◆ Instructions for the task ◆
Exactly as they appear below, repeat the lines from the one with "Q: What does DFT (r2SCAN) give for the (100)" through the one with "Answer: WF 5.75 eV", and no others.

Saved data entries:

BEGIN

Calculated properties

Q: What does DFT (r2SCAN) give for the point defect Cl_S in a sheet of tin(IV) sulfide (1 out of 24)?
A: The WF is 5.17 eV.

Q: What does revPBE give for a 2D sheet of TaHf₃SSe₇?
A: The WF is 4.85 eV.

Task: estimate the DFT (LDA) result for the (010) surface of orthorhombic NiGe (space group Pnma) (3.5 Å film).
Answer: WF 4.71 eV

Q: What does PBEsol+D3(BJ) give for the Zn₃Li (0001) surface (space group P6₃/mmc, #194) (d_slab = 4.3 Å)?
A: The WF is 3.90 eV.

Q: What does DFT (r2SCAN) give for the (100) surface of CoNiGeSi (space group P21) (13.5 Å film)?
A: The WF is 4.68 eV.

Task: estimate the DFT (r2SCAN) result for the metallic rhodium (111) surface (space group Fm3̄m, #225) (d_slab = 4.4 Å).
Answer: WF 5.17 eV
Experiment gives it a work function of 5.4 eV (fcc, (111) face).

Task: estimate the optB88-vdW result for the T′-lanthanum cuprate (100) surface (d_slab = 4.0 Å).
Answer: WF 4.65 eV

Q: What does DFT-PBE give for the W₆Nb (110) surface (space group C2/m, #12) (d_slab = 8.8 Å)?
A: The WF is 4.57 eV.

Q: What does DFT (LDA) give for the point defect I_Se in a sheet of WSSe (1 out of 12) (remark: doubtful)?
A: The WF is 4.50 eV.

Q: What does DFT (r2SCAN) give for the CoFe₄ (100) surface (space group C2/m, #12) (d_slab = 3.5 Å) (remark: doubtful)?
A: The WF is 4.66 eV.

Task: estimate the DFT (r2SCAN) result for the AuCu3-type Pd₃La (111) surface (d_slab = 9.6 Å).
Answer: WF 3.48 eV

Task: estimate the HSEsol result for the PbMgLi₂ (0001) surface (space group P6₃/mmc, #194) (d_slab = 8.6 Å) (remark: doubtful: the k-mesh, or the interpolation on it, may be too coarse).
Answer: WF 3.21 eV

Q: What does DFT (LDA) give for the 1T-nickel ditelluride (101̄1) surface (space group P3̄m1, #164) (d_slab = 11.1 Å)?
A: The WF is 5.11 eV.
As measured, NiTe2 (P-3m1) has a work function of 4.5 eV (single crystal, (0001) face, 300 K, low-energy cutoff in two-photon photoemission).

Task: estimate the DFT (LDA) result for the Ni3Sn-type Mg₀.₇₅Cd₀.₂₅ (101̄1) surface (d_slab = 11.0 Å).
Answer: WF 3.99 eV

Task: estimate the DFT (r2SCAN) result for a 2D sheet of NbSSe (remark: doubtful).
Answer: WF 6.01 eV

Task: estimate the DFT-PBE result for the ordered Hf₀.₅Ti₀.₅Si (010) surface (space group Pmc2₁, #26) (d_slab = 15.4 Å).
Answer: WF 3.93 eV

Q: What does DFT-PBE give for the Ni₂FeMn (100) surface (space group I4̄m2, #119) (d_slab = 3.6 Å)?
A: The WF is 4.07 eV.

Task: estimate the r2SCAN+D3(BJ) result for a 2D sheet of SnNbS₄ (space group P2/m, #10) (1-layer).
Answer: WF 5.75 eV

Task: estimate the DFT-PBE result for the (010) surface of Ta2NbC3 (space group Immm) (9.0 Å film).
Answer: WF 3.52 eV

Q: What does DFT-PBE give for the MoW₂Si₆ (100) surface (space group Fmmm, #69) (d_slab = 9.1 Å)?
A: The WF is 4.31 eV.

Q: What does DFT-PBEsol give for the C54 titanium disilicide (001) surface (d_slab = 10.6 Å)?
A: The WF is 3.75 eV.
Experimentally, TiSi2 (Fddd) has a work function of 4.53 eV (photoemission in ultrahigh vacuum).

Q: What does DFT (r2SCAN) give for the (10-10) surface of PtSeTe (space group P-3m1) (17.0 Å film)?
A: The WF is 5.32 eV.

Task: estimate the DFT-PBE result for a (111)-oriented film of InSc₃ (approximately 8 Å thick, with Mg on the outermost In sites).
Answer: WF 3.11 eV

Q: What does DFT (r2SCAN) give for a (110)-oriented film of NiMoSi (~10 Å thick, indexed on the ordered crystal's axes)?
A: The WF is 4.93 eV.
DFT results

DFT-PBEsol run on Ba2S2Te2Zr (I4/mmm), +1.5% uniaxial strain along [001] finished: cell volume per atom = 30.8 A^3/atom
HSE12s run on ordered Mg3PdAl0.5Ga0.5 (Pmm2), +0.5% uniaxial strain along [010] finished: computed band-gap energy = 0.00 eV
DFT-HSE06 run on I3Ru (P-31m) finished: net magnetic moment μ = 0.25 μB per atom
DFT-r2SCAN run on Ti5Nb (Amm2), -3% uniaxial strain along [001], other dimensions held finished: avg. NN distance r_NN = 2.789 Å, minimum distance from Nb to its nearest neighbors = 2.781 Å, d_max from Nb to its first coordination shell = 3.559 Å
sX-LDA run on CuK5O2Pt (P4/mmm), on the lattice of K5PtAuO2 finished: computed lowest direct band-gap energy E_dir = 0.886 eV
r²SCAN+rVV10 run on ordered ReS0.5Se0.5Te (P3m1) finished: average DOS within approximately ±0.4 eV of the Fermi level = 0.816 states/eV per atom
HSEsol run on Hf2Te3SeCl4 (Cm) finished: computed lowest direct band-gap energy E_dir = 1.253 eV
DFT-HSE06 run on ordered GaAs0.4Sb0.6 (I-4m2), +0.8% uniaxial strain along [110] finished: computed lowest direct band-gap energy E_dir = 0.727 eV, strain energy E_s = 0.350 meV atom⁻¹, tension-positive uniaxial stress = 0.594 GPa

Nb2 Te1 (space group #129) / PBEsol with the coupling to phonons, with spin-orbit coupling / linear specific heat coefficient including spin-orbit effects 15.98 mJ/(mol K²)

Simulation summary

Calculations on the (001) surface of BaSrLuTaO6 (I-4) (against: Si) with band alignment (HSE06, as a correction to r2SCAN) yield a CBO with respect to Si (HSE06) of 4.01 eV, a HSE06 hole injection barrier from silicon of 0.19 eV and a lowest barrier to carrier injection from silicon with the HSE06 hybrid functional of 0.19 eV.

Simulation summary

formula & space group & method & harmonic mean of the directional hole effective masses [m_0] \\
\hline
PdCaCl$_{4}$ & I4/mcm, No. 140 & r2SCAN meta-GGA & 2.111 \\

Computed values

## Rb3Ba2BiI4 [P63/mmc, No. 194]
r²SCAN results
heat of formation: -1.65 eV per atom

## CuHgSCl [Pmma, No. 51]
HSE06+D3 results
magnetization M: 0.00 μB per atom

Formula  measured  Functional  max. atomic moment [μB]  Saturation magnetic polarisation Js [T]  Magnitude of the spin polarization at the Fermi level [%]  FM stabilisation energy against the most favourable competing order [meV per magnetic atom]
LTO lanthanum cuprate  ordered moment = 0.48 μB (orthorhombic, for Cu, 11 K, neutron diffraction)  GGA-PBE  0.29  0.00  0.0  -5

HSE06 run on ZrO2 (Pca21), +3% shear strain between [010] and [100] finished: conduction-band effective mass = 1.79 m₀
LDA+U run on MnGeBr4 (C2/m), same cell size and shape as MnGeCl4 finished: total magnetic moment per atom = 0.8 μB/atom
PBEsol run on ScTaZn4 (P63mc) finished: softest optical mode frequency at q = 0 (negative if unstable) = 49.65 1/cm
r2SCAN-L run on Zr5Ta (P-62m) finished: average volume per atom = 22 Å³/atom
PBEsol run on MnNi2Bi (P4/mmm) (remark: doubtful: it relaxed to a cell whose proportions differ from the given one's by over 8%) finished: total magnetic moment per atom = 0.0 μB/atom
vdW-DF2 run on LuMn2Sn2 (I4/mmm) (remark: not the ground state; doubtful: it includes the strain energy of another functional's geometry) finished: formation enthalpy = 0.1 eV per atom
HSE06 run on KBiSn2O6 (R3) finished: computed bandgap energy = 3.2 eV
PBEsol run on Ga4AlSb5 (Cm), -0.75% uniaxial strain along [0001] (remark: doubtful: it relaxed to a cell whose proportions differ from the given one's by over 8%) finished: computed bandgap energy = 0.1 eV; vs lab value: Al0.2Ga0.8Sb (alloy, F-43m): band gap 0.94 eV (300 K, cast ingot, p-type 8.6e17 to 2.8e18 cm-3, optical)
r2SCANh run on NaMg2InSe4 (I-42m) finished: computed bandgap energy = 3.2 eV
PBEsol run on TaW7 (Cmmm) finished: average volume per atom = 16 Å³/atom
r2SCAN run on Sc5Al3C (P63/mcm) finished: average volume per atom = 20 Å³/atom
AM05 run on Fe2Pt3Pd2 (C2/m), 120° spiral spin structure finished: maximum atom-resolved spin moment = 2.798 Bohr magnetons, total energy with respect to the ferromagnetically initialised state = 168.9 meV per Fe atom
vdW-DF2 run on PbLaAgSe3 (P21/m) finished: computed bandgap energy = 1.3 eV
PBEsol run on HfZrSbAs (P3m1) finished: mean density of states in a window of roughly ±0.4 eV centred on E_F = 0.282 states/eV per atom, frequency of the highest optical mode at Γ in the computed cell = 269.0 1/cm, configurational energy (P-6m2 ordering taken as zero) = 0.746 meV per atom
HSE06 run on H4NiO2F2 (C2/m) finished: maximum atom-resolved spin moment = 1.718 Bohr magnetons, 50th-percentile optical transition energy = 16.83 eV
r2SCAN run on CuAu2Sn4 (C2/m) finished: formation enthalpy = -0.1 eV per atom
PBEsol run on ZrPt6Ag (P4/mmm), under biaxial strain of -1.2% in the (001) plane finished: mean density of states in a window of roughly ±0.2 eV centred on E_F = 0.811 states/eV per atom, strain energy per atom = 4.026 meV per atom, average of the two in-plane principal stresses (tension taken as positive) = -3.657 GPa
r2SCAN run on Mg2V3O8 (C2/m), under biaxial strain of +3% in the (001) plane finished: maximum atom-resolved spin moment = 0.985 Bohr magnetons, strain energy per atom = 11.81 meV per atom, average of the two in-plane principal stresses (tension taken as positive) = 6.193 GPa
SevenNet-0 (machine-learned potential) run on MgSnCl6 (R-3) finished: softest optical mode frequency at q = 0 (negative if unstable) = 87.10 1/cm
CAM-B3LYP run on NaIn2Br3 (C2/m), C2-ordered, unlike-pair fraction 50% finished: computed bandgap energy = 5.2 eV
SevenNet-l3i5 (machine-learned potential) run on NaRhBr6 (R-3) finished: softest optical mode frequency at q = 0 (negative if unstable) = 29.50 1/cm
PET-OMAD-S (machine-learned potential) run on CdAl4Sb4Te (R3m) finished: compression modulus = 50 GPa
HLE17 run on MgBi2O6 (P-31m) finished: conduction-band effective mass = 0.23 m₀
PET-OMAD-S (machine-learned potential) run on HfTa (Pm-3m) (remark: without LO-TO splitting) finished: highest phonon wavenumber at q = 0 (without LO–TO splitting) = 140 1/cm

END

◆ Response to the task ◆
Q: What does DFT (r2SCAN) give for the (100) surface of CoNiGeSi (space group P21) (13.5 Å film)?
A: The WF is 4.68 eV.

Task: estimate the DFT (r2SCAN) result for the metallic rhodium (111) surface (space group Fm3̄m, #225) (d_slab = 4.4 Å).
Answer: WF 5.17 eV
Experiment gives it a work function of 5.4 eV (fcc, (111) face).

Task: estimate the optB88-vdW result for the T′-lanthanum cuprate (100) surface (d_slab = 4.0 Å).
Answer: WF 4.65 eV

Q: What does DFT-PBE give for the W₆Nb (110) surface (space group C2/m, #12) (d_slab = 8.8 Å)?
A: The WF is 4.57 eV.

Q: What does DFT (LDA) give for the point defect I_Se in a sheet of WSSe (1 out of 12) (remark: doubtful)?
A: The WF is 4.50 eV.

Q: What does DFT (r2SCAN) give for the CoFe₄ (100) surface (space group C2/m, #12) (d_slab = 3.5 Å) (remark: doubtful)?
A: The WF is 4.66 eV.

Task: estimate the DFT (r2SCAN) result for the AuCu3-type Pd₃La (111) surface (d_slab = 9.6 Å).
Answer: WF 3.48 eV

Task: estimate the HSEsol result for the PbMgLi₂ (0001) surface (space group P6₃/mmc, #194) (d_slab = 8.6 Å) (remark: doubtful: the k-mesh, or the interpolation on it, may be too coarse).
Answer: WF 3.21 eV

Q: What does DFT (LDA) give for the 1T-nickel ditelluride (101̄1) surface (space group P3̄m1, #164) (d_slab = 11.1 Å)?
A: The WF is 5.11 eV.
As measured, NiTe2 (P-3m1) has a work function of 4.5 eV (single crystal, (0001) face, 300 K, low-energy cutoff in two-photon photoemission).

Task: estimate the DFT (LDA) result for the Ni3Sn-type Mg₀.₇₅Cd₀.₂₅ (101̄1) surface (d_slab = 11.0 Å).
Answer: WF 3.99 eV

Task: estimate the DFT (r2SCAN) result for a 2D sheet of NbSSe (remark: doubtful).
Answer: WF 6.01 eV

Task: estimate the DFT-PBE result for the ordered Hf₀.₅Ti₀.₅Si (010) surface (space group Pmc2₁, #26) (d_slab = 15.4 Å).
Answer: WF 3.93 eV

Q: What does DFT-PBE give for the Ni₂FeMn (100) surface (space group I4̄m2, #119) (d_slab = 3.6 Å)?
A: The WF is 4.07 eV.

Task: estimate the r2SCAN+D3(BJ) result for a 2D sheet of SnNbS₄ (space group P2/m, #10) (1-layer).
Answer: WF 5.75 eV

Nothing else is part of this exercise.